Excerpt
4. To learn two dimensionality reduction methods: PCA & NMF.
5. To get familiar with the complete pipeline of a textual data classification task.
6. To get familiar with pre-trained word embeddings.
Getting familiar with the dataset
We work with “20 Newsgroups” dataset, which is a collection of approximately 20,000 documents, partitioned (nearly) evenly across 20 different newsgroups (newsgroups are discussion groups like forums, which originated during the early age of the Internet), each corresponding to a different topic.
One can use fetch 20newsgroups provided by scikit-learn to load the dataset. Detailed usages can be found at https://scikit-learn.org/stable/datasets/#the-20-newsgroups-text-dataset
In a classification problem one should make sure to properly handle any imbalance in the relative sizes of the data sets corresponding to different classes. To do so, one can either modify the penalty function (i.e. assign more weight to errors from minority classes), or alternatively, down-sample the majority classes, to have the same number of instances as minority classes.
QUESTION 1: To get started, plot a histogram of the number of training documents for each of the 20 categories to check if they are evenly distributed.
Note that the data set is already balanced (especially for the categories we’ll mainly work on) and so in this case we do not need to balance. But in general, as a data scientist you need to be aware of this issue.
Binary Classification
Before the following parts, to ensure consistency, please set the random seed as follows:
import numpy as np np.random.seed(42) import random random.seed(42)
To get started, we work with a well separable portion of data, and see if we can train a classifier that distinguishes two classes well. Concretely, let us take all the documents in the following classes:
Table 1: Two well-separated classes
Computer Technology
comp.graphics comp.os.ms-windows.misc comp.sys.ibm.pc.hardware comp.sys.mac.hardware
Recreational Activity
rec.autos rec.motorcycles rec.sport.baseball rec.sport.hockey
Specifically, use the settings as the following code to load the data:
categories = ['comp.graphics', 'comp.os.ms-windows.misc',
'comp.sys.ibm.pc.hardware', 'comp.sys.mac.hardware',
'rec.autos', 'rec.motorcycles',
'rec.sport.baseball', 'rec.sport.hockey']
train_dataset = fetch_20newsgroups(subset = 'train', categories = categories,
,→ shuffle = True, random_state = None) test_dataset = fetch_20newsgroups(subset = 'test', categories = categories,
,→ shuffle = True, random_state = None)

Task description
According to the text on classifying the "20 Newsgroups" dataset, roughly how many documents does that collection contain?

Information shown
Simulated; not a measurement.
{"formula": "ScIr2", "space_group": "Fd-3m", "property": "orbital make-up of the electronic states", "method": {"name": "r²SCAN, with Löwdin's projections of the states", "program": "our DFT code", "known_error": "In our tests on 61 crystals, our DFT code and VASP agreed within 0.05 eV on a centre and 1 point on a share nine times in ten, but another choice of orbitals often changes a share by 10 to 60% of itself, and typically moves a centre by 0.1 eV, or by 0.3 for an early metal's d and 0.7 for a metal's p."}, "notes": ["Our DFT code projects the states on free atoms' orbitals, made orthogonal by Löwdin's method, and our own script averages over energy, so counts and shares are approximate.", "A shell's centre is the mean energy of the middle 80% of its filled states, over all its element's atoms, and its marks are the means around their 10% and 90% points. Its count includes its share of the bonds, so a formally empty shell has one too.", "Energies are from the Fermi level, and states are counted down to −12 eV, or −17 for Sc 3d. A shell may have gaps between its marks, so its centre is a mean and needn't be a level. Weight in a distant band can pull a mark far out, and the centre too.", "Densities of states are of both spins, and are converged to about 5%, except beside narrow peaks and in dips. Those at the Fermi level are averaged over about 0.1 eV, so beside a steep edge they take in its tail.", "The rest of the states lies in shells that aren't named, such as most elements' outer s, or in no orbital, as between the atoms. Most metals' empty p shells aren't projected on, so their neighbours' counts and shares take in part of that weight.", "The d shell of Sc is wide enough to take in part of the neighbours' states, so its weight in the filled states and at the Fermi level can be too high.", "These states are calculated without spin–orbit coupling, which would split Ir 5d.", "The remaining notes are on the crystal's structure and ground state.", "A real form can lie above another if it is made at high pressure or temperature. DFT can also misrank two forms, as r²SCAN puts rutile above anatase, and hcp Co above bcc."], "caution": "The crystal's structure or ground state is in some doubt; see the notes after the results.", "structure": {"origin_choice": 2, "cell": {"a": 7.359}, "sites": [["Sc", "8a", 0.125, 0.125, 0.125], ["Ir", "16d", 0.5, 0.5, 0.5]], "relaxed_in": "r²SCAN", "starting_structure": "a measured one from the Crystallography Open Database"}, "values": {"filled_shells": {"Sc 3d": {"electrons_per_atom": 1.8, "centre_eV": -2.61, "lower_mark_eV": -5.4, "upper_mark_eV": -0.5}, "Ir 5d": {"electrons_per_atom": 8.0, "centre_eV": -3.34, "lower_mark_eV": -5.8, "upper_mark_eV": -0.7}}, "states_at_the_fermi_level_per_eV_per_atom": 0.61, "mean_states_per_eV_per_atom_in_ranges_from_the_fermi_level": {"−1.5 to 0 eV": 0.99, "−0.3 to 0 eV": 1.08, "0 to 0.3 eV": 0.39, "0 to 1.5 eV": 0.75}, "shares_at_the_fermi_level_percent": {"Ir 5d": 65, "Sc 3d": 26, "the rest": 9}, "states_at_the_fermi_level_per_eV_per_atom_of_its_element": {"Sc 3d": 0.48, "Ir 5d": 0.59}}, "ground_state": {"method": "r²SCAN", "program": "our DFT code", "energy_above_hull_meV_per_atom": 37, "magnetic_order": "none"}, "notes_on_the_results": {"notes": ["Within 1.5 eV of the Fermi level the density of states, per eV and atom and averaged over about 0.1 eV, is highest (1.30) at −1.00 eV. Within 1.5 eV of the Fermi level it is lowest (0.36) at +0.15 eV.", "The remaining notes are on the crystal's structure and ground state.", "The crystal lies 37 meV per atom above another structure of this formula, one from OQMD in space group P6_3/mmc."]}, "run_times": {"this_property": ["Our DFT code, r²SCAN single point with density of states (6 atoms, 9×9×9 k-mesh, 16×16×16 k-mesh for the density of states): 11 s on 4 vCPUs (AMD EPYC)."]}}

Expected output
Approximately 20,000 documents.